[What you have to do] Your job is to report every line of the entries that has "basin".

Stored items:
Crystal	Symmetry	Theory	Result
SeZr2	C2/m	HSE06	computed band gap 0.00 eV
NbV5Mo2	I4/mmm	r2SCAN	reflectance (450 nm) 54 %; reflectance (550 nm) 58 %; reflectance (633 nm) 59 %; reflectance (650 nm) 59 %
CsYBeSe3	Cmcm	r²SCAN+rVV10	electrons per atom (filled shells, Cs 5p) 6.0; band centre from the valence band top (filled shells, Cs 5p) -7.96 eV; electrons per atom (filled shells, Y 4d) 1.8; electrons per atom (filled shells, Se 4p) 4.7; band centre from the valence band top (filled shells, Se 4p) -1.85 eV
AgH5O9S2	P21/c	r²SCAN+rVV10	mean Bader basin volume (Ag) 18.5 Å³; mean Bader basin volume (H) 1.3 Å³; mean Bader basin volume (S) 3.7 Å³; mean Bader basin volume (O) 15.6 Å³
Ni4RhSc	F-43m	r2SCAN	absorption of a small sphere in water (400 to 700 nm) 14 μm²/μm³; absorption of a small sphere in water (700 to 1350 nm) 3.7 μm²/μm³
BRh3Si	P21/m	r2SCAN	mean Bader basin volume (Rh) 14.7 Å³; mean Bader basin volume (Si) 9.7 Å³; mean Bader basin volume (B) 6.2 Å³
BaRh4Sn6	I-42m	r2SCAN	states at Fermi level with spin-orbit coupling 0.29 per eV per atom
C8H12CdCl2N6O6	P-1	HSE06	computed band gap 4.01 eV
Br6LiRb2Sc	Fm-3m	r²SCAN+rVV10 shifted to the HSE06 gap	onset of direct absorption at 10 per μm 4.74 eV; direct absorption at 589 nm 0.00 per μm; efficiency of an ideal solar cell 0.5 μm thick by direct absorption 0.0 %
Br3ITa	Immm	r²SCAN with spin–orbit coupling	r2SCAN gap with the coupling 1.17 eV
CaIrO6Pt	P-31c	HSE06	computed band gap 1.43 eV
Al2Ba3Ge2	C2/m	r2SCAN	mean Bader charge (Ba) 1.16 e; mean Bader charge (Al) -0.17 e; mean Bader charge (Ge) -1.57 e
Ti4Nb5In2	C2/m	r2SCAN	elastic constant (C44) 63.2 GPa; elastic constant (C55) 55.9 GPa; elastic constant (C66) 62.6 GPa; elastic constant (C15) 7.7 GPa; elastic constant (C25) 2.9 GPa; elastic constant (C35) -16.8 GPa
Pd3Pt4Ti	I4/mmm	r2SCAN	reflectance (450 nm) 64 %; reflectance (550 nm) 69 %; reflectance (633 nm) 70 %; reflectance (650 nm) 71 %
VRhSb	F-43m	r2SCAN	volume 18.6 Å³ per atom
NbVO4	I41/a	r²SCAN+U	mean Bader charge (Nb) 2.85 e; mean Bader charge (V) 2.00 e; mean Bader charge (O) -1.21 e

Simulation summary

Pt1 Ta1 [#51] / GGA-PBEsol / transverse wave speed c_T in a polycrystalline solid 2.482 km/s / Debye temperature from elastic constants 328.2 K
ordered PbSe1.25S0.75 [#8] / LDA / transverse wave speed c_T in a polycrystalline solid 1.383 km/s / Debye temperature from elastic constants 156.0 K
Ag1 Au2 In2 Ni3 [#21] / SevenNet-0 (machine-learned potential) / transverse wave speed c_T in a polycrystalline solid 1.171 km/s / Debye temperature from elastic constants 157.4 K
Al1 B1 Ga2 N4 [#111] / GGA-PBEsol / transverse wave speed c_T in a polycrystalline solid 5.275 km/s / Debye temperature from elastic constants 820.4 K
Cl5 Cu1 F1 Li1 Sr1 [#1] / SevenNet-0 (machine-learned potential) / transverse wave speed c_T in a polycrystalline solid 1.563 km/s / Debye temperature from elastic constants 186.2 K
Ge1 O8 Pb1 Si2 [#71] / GGA-PBEsol / transverse wave speed c_T in a polycrystalline solid 4.077 km/s / Debye temperature from elastic constants 634.3 K
Cu1 La2 Pd1 [#38] / GGA-PBEsol / transverse wave speed c_T in a polycrystalline solid 1.343 km/s / Debye temperature from elastic constants 156.1 K
Mo1 Rh5 W2 [#38] / MACE-MPA-0 (machine-learned potential) / transverse wave speed c_T in a polycrystalline solid 3.197 km/s / Debye temperature from elastic constants 434.9 K
Au1 P1 Sr2 [#160] / BLYP / transverse wave speed c_T in a polycrystalline solid 1.762 km/s / Debye temperature from elastic constants 181.4 K
Co2 Ir1 Ru1 Sc2 [#12] / MACE-MPA-0 (machine-learned potential) / transverse wave speed c_T in a polycrystalline solid 2.501 km/s / Debye temperature from elastic constants 337.9 K
Al2 Cs2 P2 S1 [#12] / GGA-PBEsol / transverse wave speed c_T in a polycrystalline solid 2.375 km/s / Debye temperature from elastic constants 260.5 K
Ni8AgAu [P2/m] / SevenNet-0 (machine-learned potential) / transverse wave speed c_T in a polycrystalline solid 2.134 km/s / Debye temperature from elastic constants 309.0 K
Hg6 S2 Se1 Te3 [#1] / Stillinger-Weber (force field) / transverse wave speed c_T in a polycrystalline solid 1.449 km/s / Debye temperature from elastic constants 156.7 K
Ca4 N6 Sb1 Ta1 [#5] / PET-OMat-S+D3(BJ) (machine-learned potential) / transverse wave speed c_T in a polycrystalline solid 3.113 km/s / Debye temperature from elastic constants 415.3 K
Al2 As1 In1 P2 [#44] / r²SCAN / transverse wave speed c_T in a polycrystalline solid 3.420 km/s / Debye temperature from elastic constants 399.4 K
Al3 Co1 Cr2 [#123] / GGA-PBEsol (remark: not the ground state) / transverse wave speed c_T in a polycrystalline solid 3.893 km/s / Debye temperature from elastic constants 551.7 K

Simulation summary

When RbGeH₃ in R3m, no. 160 is calculated with r²SCAN, static, by perturbation theory, the powder's static d is 2.24 pm/V and the static d for like polarisations in the best direction is 2.95 pm/V. We ran r²SCAN, static, by perturbation theory on Rb2PtH3Br3 in P31m and found that its powder's static d is 4.14 pm/V and its largest static d for like polarisations is 8.31 pm/V. When Rb₂LiVO₄ in Cc, no. 9 is calculated with r²SCAN, static, by perturbation theory, the powder's static d is 2.50 pm/V and the static d for like polarisations in the best direction is 3.80 pm/V. We ran r²SCAN, static, by perturbation theory on NaSnF3 in R3c and found that its powder's static d is 1.39 pm/V and its static d for like polarisations in the best direction is 2.57 pm/V. We ran r²SCAN, static, by perturbation theory on Rb₆HgTe₄ in P6₃mc, no. 186 and found that its powder's static d is 6.08 pm/V and its static d for like polarisations in the best direction is 14.96 pm/V. When GaThSbO6 in P312 is calculated with r²SCAN, static, by perturbation theory, the powder's static d is 0.96 pm/V and the largest static d for like polarisations is 1.39 pm/V. When Pb₃Sn(CO₃)₄ in R3m, no. 160 is calculated with r²SCAN, static, by perturbation theory, the powder's static d is 5.79 pm/V and the static d for like polarisations in the best direction is 8.76 pm/V. We ran r²SCAN, static, by perturbation theory on LiSrP in P6̄m2, no. 187 and found that its powder's static d is 0.63 pm/V and its largest static d for like polarisations is 0.92 pm/V. We ran r²SCAN, static, by perturbation theory on Li3BeTeCl3 in R3m and found that its powder's static d is 4.12 pm/V and its static d for like polarisations in the best direction is 5.30 pm/V. When In₂TiF₆ in P6₃mc, no. 186 is calculated with r²SCAN, static, by perturbation theory, the powder's static d is 0.89 pm/V and the static d for like polarisations in the best direction is 1.63 pm/V. When KCdAs₃O₆ in R3, no. 146 is calculated with r²SCAN, static, by perturbation theory, the powder's static d is 3.60 pm/V and the static d for like polarisations in the best direction is 5.34 pm/V. When Mo₃O₉·H₂O in Cm, no. 8 is calculated with r²SCAN, static, by perturbation theory, the powder's static d is 23.94 pm/V and the static d for like polarisations in the best direction is 35.17 pm/V. When CaNbO₃(OH) in Cm, no. 8 is calculated with r²SCAN, static, by perturbation theory, the powder's static d is 7.09 pm/V and the largest static d for like polarisations is 9.34 pm/V.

Simulation summary

Compound; Symmetry; Theory; Electron effective mass m* [mₑ]
Ca₃In₂O₆; No. 139; PBEsol; 0.30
Calculated properties

Calculations on Pd2TeCl2 in #72 with hybrid DFT (HSE06) yield a computed min. direct gap of 1.19 eV. Calculations on Rb2GeBr2Cl2 in #42 with hybrid DFT (HSE06) yield a computed min. direct gap of 2.49 eV. With r2SCAN+rVV10, we obtain for SiP3OF2 in #1 a computed min. direct gap of 0.94 eV. With DFT (r2SCAN), we obtain for InOBr in #59 a computed min. direct gap of 2.90 eV. Calculations on LuTiO3Br in C2/m with hybrid DFT (HSE06) yield a computed min. direct gap of 4.23 eV. With hybrid DFT (HSE06), we obtain for CdAlBO4 in #82 a computed min. direct gap of 5.31 eV. With DFT (r2SCAN), we obtain for 3R beta-CuSCN in #160 a computed min. direct gap of 2.81 eV. Experimentally, CuSCN (rhombohedral beta-CuSCN, R3m) has a smallest direct gap of 3.84 eV (film, UV-vis absorption). Calculations on Th2GeN2Se2 in #166 with r2SCAN+rVV10 yield a computed min. direct gap of 2.01 eV.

Calculated properties

AlInGa2O6 in P-3m1, biaxially strained by +1.5% in the (10-10) plane
functional: GW (G0W0 from PBE)
calculated E_g: 3.4 eV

[Task output]
AgH5O9S2	P21/c	r²SCAN+rVV10	mean Bader basin volume (Ag) 18.5 Å³; mean Bader basin volume (H) 1.3 Å³; mean Bader basin volume (S) 3.7 Å³; mean Bader basin volume (O) 15.6 Å³
BRh3Si	P21/m	r2SCAN	mean Bader basin volume (Rh) 14.7 Å³; mean Bader basin volume (Si) 9.7 Å³; mean Bader basin volume (B) 6.2 Å³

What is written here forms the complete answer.